Mom Ngocanh Le knows all about the risk. She watched as her 11-year-old son, Minh Viet, grew ever more depressed and addicted to violent video games. “I cried, I want to commit suicide,” he said. All his mother felt she could do was pray. But help came through a surprising channel—literally, the Christian Broadcasting Network. Seems the network’s Superbook show, which uses animation to bring the Bible to life, caught the 11-year-old’s attention.

“He has shifted from video games to Superbook,” his mother says. “He understands more about the Bible. And sometimes, he says to me he feels he’s very sinful, but God has saved him. He was touched by God.”

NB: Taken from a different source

0.1667, 0.6667, 0.2357], ["N", 0.3333, 1.0, 0.2357], ["N", 0.1667, 0.1667, 0.2357], ["N", 0.3333, 0.5, 0.2357], ["N", 0.5, 0.8333, 0.2357], ["N", 0.5, 0.3333, 0.2357], ["N", 0.6667, 0.6667, 0.2357], ["N", 0.8333, 1.0, 0.2357], ["N", 0.6667, 0.1667, 0.2357], ["N", 0.8333, 0.5, 0.2357], ["N", 0.0, 0.8333, 0.2357], ["N", 1.0, 0.3333, 0.2357], ["H", 0.3333, 1.0, 0.2575], ["H", 0.1667, 0.1667, 0.2575], ["H", 0.3333, 0.5, 0.2575], ["H", 0.5, 0.8333, 0.2575], ["H", 0.6667, 0.6667, 0.2575], ["H", 0.6667, 0.1667, 0.2575], ["H", 0.8333, 0.5, 0.2575], ["H", 0.0, 0.8333, 0.2575], ["H", 1.0, 0.3333, 0.2575], ["B", 0.8579, 0.2812, 0.7666], ["O", 0.1429, 0.3617, 0.7659], ["N", 0.2763, 0.5619, 0.8838], ["B", 0.4506, 0.4178, 0.7321], ["B", 0.1137, 0.3284, 0.8305], ["B", 0.0491, 0.0954, 0.7293], ["N", 0.8198, 0.733, 0.8024], ["N", 0.5701, 0.9926, 0.9045], ["O", 0.7191, 0.8855, 0.8125], ["N", 0.297, 0.1613, 0.9609], ["N", 0.9308, 0.4185, 0.9179], ["O", 0.012, 0.4958, 0.6352], ["B", 0.0821, 0.0949, 0.8212], ["B", 0.3327, 0.6262, 0.9081], ["O", 0.0321, 0.2558, 0.8548], ["B", 0.2652, 0.0504, 0.9433], ["B", 0.5936, 0.7613, 0.7436], ["N", 0.0166, 0.4933, 0.9609], ["B", 0.1904, 0.0793, 0.7683], ["N", 0.2822, 0.0563, 0.7506], ["N", 0.0607, 0.9969, 0.6404], ["B", 0.2023, 0.342, 0.6645], ["B", 0.5056, 0.1405, 0.8472], ["N", 0.3841, 0.0068, 0.7928], ["B", 0.8335, 0.8632, 0.8109], ["B", 0.0991, 0.1957, 0.8674], ["N", 0.9045, 0.0294, 0.72], ["N", 0.5412, 0.478, 0.9568], ["N", 0.26, 0.2403, 0.6656], ["B", 0.9887, 0.1784, 0.9487], ["N", 0.6962, 0.6972, 0.8761], ["N", 0.1401, 0.8198, 0.6378], ["O", 0.733, 0.8739, 0.6841], ["O", 0.5797, 0.1423, 0.9438], ["O", 0.7597, 0.338, 0.6414], ["B", 0.702, 0.6046, 0.7284], ["B", 0.5118, 0.019, 0.8017], ["N", 0.2264, 0.9465, 0.9261], ["N", 0.6968, 0.3769, 0.9609], ["O", 0.599, 0.1316, 0.6679], ["O", 0.5839, 0.7546, 0.9656], ["O", 0.8301, 0.6002, 0.8969], ["B", 0.2771, 0.2687, 0.9001], ["B", 0.0228, 0.8463, 0.6401], ["B", 0.1813, 0.4977, 0.7002], ["N", 0.5763, 0.9556, 0.785], ["B", 0.1435, 0.5609, 0.8202], ["B", 0.9214, 0.5261, 0.849], ["B", 0.0512, 0.6122, 0.6855], ["O", 0.5829, 0.742, 0.7737], ["B", 0.6198, 0.3454, 0.7301], ["B", 0.2892, 0.1545, 0.8566], ["O", 0.8791, 0.4132, 0.866], ["B", 0.7723, 0.6196, 0.8728], ["O", 0.8892, 0.7391, 0.6365], ["N", 0.8229, 0.6136, 0.7133], ["O", 0.5128, 0.9219, 0.9568], ["N", 0.358, 0.2343, 0.882], ["N", 0.0982, 0.1271, 0.759], ["B", 0.8147, 0.4877, 0.7027], ["B", 0.3195, 0.0635, 0.8101], ["N", 0.3705, 0.1184, 0.8379], ["O", 0.527, 0.2125, 0.7394], ["B", 0.8213, 0.6561, 0.8227], ["O", 0.4168, 0.2082, 0.6335], ["B", 0.3888, 0.1759, 0.7365], ["N", 0.5903, 0.1167, 0.8257], ["O", 0.6716, 0.9294, 0.74], ["O", 0.3933, 0.4936, 0.7404], ["B", 0.1079, 0.2393, 0.7783], ["B", 0.6858, 0.5035, 0.9594], ["O", 0.5507, 0.808, 0.8705],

But mental health issues aren’t just a growing risk for kids, it seems. Some high-powered celebrities are trying to address the issue. In fact, Oprah and Prince Harry are teaming up to make their own documentary series about the issuefor Apple’s new streaming service. (Perhaps Harry and wife Meghan Markle can promote the show through their record-breaking Instagram account.)

It’ll be a while before Apple’s new service will even be online, of course. Not that any TV addict would pay attention now anyway, of course, given that HBO’s Game of Thrones will be debuting its final season (technically, a half season) this weekend. Many a television writer is bidding farewell to the show, with the Los Angeles Times speculating about the future of telegenic fantasy world. Meanwhile, the show’s creators—well aware that widely praised TV shows like The Sopranos and Lost, um, lost some of their luster with controversial endings—are wringing their hands over their own. “A good story isn’t a good story if you have a bad ending,” showrunner David Benioff told Entertainment Weekly. “Of course we worry.”

Meanwhile, some fans of the show are mainly worried about brushing up on their High Valyrian. A New York Shake Shack will sell you a Dracarys Burger and Dragonglass Shake, but only if you use the Thrones-based fictional language to order them.

Yes, the world is changing rapidly. Seems we can only rely on three constants these days: death, taxes … and Turner Classic Movies, the format of which has remained substantially unchanged for the last 25 years. “Almost everything in cable television and film has changed since Ted Turner launched the network in 1994,” writes Jake Coyle for the Associated Press. “But through endless technological upheavals, four U.S. presidents and three Spider-Men, Turner Classic humbly, persistently, improbably abides.”

Sure, it costs a bit to watch it—the price of a basic cable subscription. Still, it’s apparently cheaper than Avengers: Endgame tickets.